Reeling from recent layoffs and a slowdown in the growth of worldwide PC sales, Intel on Wednesday posted profits of $885 million for the second quarter, less than half of the $2 billion it earned in the same period last year.
Intel, of Santa Clara, Calif., listed earnings of 15 cents per share on revenue of $8 billion for the quarter ending July 1, down from 33 cents per share on revenue of $9.2 billion for the same time last year.
The report beat a forecast of 13 cents per share from analysts surveyed by Thomson Financial, but fell short of their $8.3 billion revenue forecast.
The losses came from poor performance across the board, as the company cited decreases in the number of microprocessors sold, their average selling price, and the number of motherboards sold.
The sole bright spot was a rise in the number of flash memory units sold, but that was not enough to rescue Intel from sinking revenues around the globe.
Year over year, Intel counted an 8 percent drop in revenue from the Americas, 14 percent drop in Asia-Pacific, and 24 percent drop in Europe. Only Japan—the smallest market—was positive with a 3 percent rise.
Intel is in the midst of a corporate reorganization, begun in April when
CEO Paul Otellini predicted the company’s annual profit would reach just $9.3 billion for 2006, down from $12.1 billion in 2005.

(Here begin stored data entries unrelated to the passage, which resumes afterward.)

Rh 1.911 0.002 10.277
Rh 5.708 0.004 10.3
Rh 0.012 1.899 10.298
Rh 3.81 1.893 10.293
Rh 1.888 3.804 10.297
Rh 5.691 3.808 10.292
Rh 3.793 5.698 10.298
Rh 7.591 5.699 10.277
Rh 3.791 0 12.206
Rh 1.905 1.882 12.196
Rh 5.707 1.899 12.19
Rh 3.798 3.794 12.182
Rh 7.59 3.815 12.197
Rh 1.871 5.718 12.193
Rh 5.714 5.703 12.201
Rh 0.023 7.594 12.197
Rh 5.794 0.06 14.105
Rh 0.086 1.823 14.12
Rh 3.868 1.817 14.116
Rh 1.812 3.863 14.074
Rh 5.639 3.872 14.12
Rh 3.735 5.637 14.066
Rh 1.89 0.005 14.194
Rh 7.593 5.722 14.193
N 2.826 2.849 15.296
N 6.647 2.831 15.323
N 4.769 6.624 15.293
Rh 1.911 5.725 16.014
Rh 0.002 7.574 16.265
Rh 0.127 3.871 16.437
Rh 3.749 0.06 16.478
Rh 1.82 1.781 16.47
Rh 5.661 1.8 16.545
Rh 3.902 3.831 16.479
Rh 5.813 5.62 16.485
N 1.928 5.654 17.921
Rh 0.022 1.848 18.429
Rh 1.93 3.727 18.447
Rh 3.861 5.667 18.436
Rh 7.601 5.683 18.442
Rh 1.899 7.597 18.432
Rh 5.739 7.565 18.43
Rh 3.816 1.863 18.459
Rh 5.737 3.773 18.45
Rh 1.915 1.861 20.381
Rh 5.718 1.857 20.354
Rh 0.019 3.745 20.382
Rh 3.85 3.755 20.387
Rh 5.73 5.659 20.38
Rh 0.001 7.582 20.387
Rh 3.837 7.581 20.377
Rh 1.932 5.662 20.451
Rh 0.025 1.862 22.264
Rh 3.826 1.862 22.264
Rh 1.925 3.762 22.264
Rh 5.726 3.762 22.264
Rh 0.025 5.663 22.264
Rh 3.826 5.663 22.264
Rh 1.925 7.563 22.264
Rh 5.726 7.563 22.264
Rh 1.925 1.862 24.164
Rh 5.726 1.862 24.164
Rh 0.025 3.762 24.164
Rh 3.826 3.762 24.164
Rh 1.925 5.663 24.164
Rh 5.726 5.663 24.164
Rh 0.025 7.563 24.164
Rh 3.826 7.563 24.164

The stack (N4Rh80), relaxed in r2SCAN under constraints:
84
Lattice="7.6016 0 0 0 7.6016 0 0 0 31" pbc="T T F"
Rh 1.9 0 6.5
Rh 5.701 0 6.5
Rh 0 1.9 6.5
Rh 3.801 1.9 6.5
Rh 1.9 3.801 6.5
Rh 5.701 3.801 6.5
Rh 0 5.701 6.5
Rh 3.801 5.701 6.5
Rh 0 0 8.4
Rh 3.801 0 8.4
Rh 1.9 1.9 8.4
Rh 5.701 1.9 8.4
Rh 0 3.801 8.4
Rh 3.801 3.801 8.4
Rh 1.9 5.701 8.4
Rh 5.701 5.701 8.4
Rh 0.012 1.904 10.281
Rh 3.807 1.905 10.304
Rh 1.909 3.794 10.292
Rh 5.713 3.801 10.299
Rh 3.79 5.709 10.294
Rh 7.589 5.7 10.3
Rh 1.896 7.596 10.297
Rh 5.689 7.6 10.284
Rh 7.586 0.007 12.129
Rh 3.813 0.005 12.211
Rh 1.902 1.918 12.192
Rh 5.712 1.905 12.196
Rh 3.805 3.797 12.2
Rh 7.601 3.786 12.206
Rh 1.914 5.684 12.176
Rh 5.68 5.705 12.192
Rh 3.875 1.961 14.13
Rh 1.956 3.732 14.132
Rh 5.772 3.73 14.147
Rh 7.519 5.746 14.11
Rh 3.741 5.776 14.131
Rh 1.839 7.556 14.104
Rh 5.647 0.037 14.257
Rh 7.595 1.941 14.265
N 7.515 0.077 14.836
N 2.828 0.998 15.363
N 0.952 4.744 15.361
N 4.757 4.764 15.354
Rh 5.671 1.925 16.456
Rh 3.705 3.754 16.542
Rh 7.48 3.76 16.548
Rh 1.789 1.997 16.569
Rh 1.938 5.802 16.559
Rh 5.737 5.795 16.591
Rh 3.849 7.578 16.562
Rh 7.568 0.045 16.722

Otellini blamed a slump in the growth rate of PC sales, excess inventory of microprocessors at retailers and a loss of market share to competitor Advanced Micro Devices. Since then, the company has announced July 13
it would lay off 1,000 managers, and has sold its XScale smartphone processor unit for $600 million.
Those troubles are likely to continue. On Wednesday, the company forecast revenue of $8.3 to $8.9 billion for the third quarter, lower than analyst estimates of $9.1 billion.
Intel supplies Core Duo processor to Apple to power that computer maker’s iMac, Mac mini, MacBook, and MacBook Pro product lines.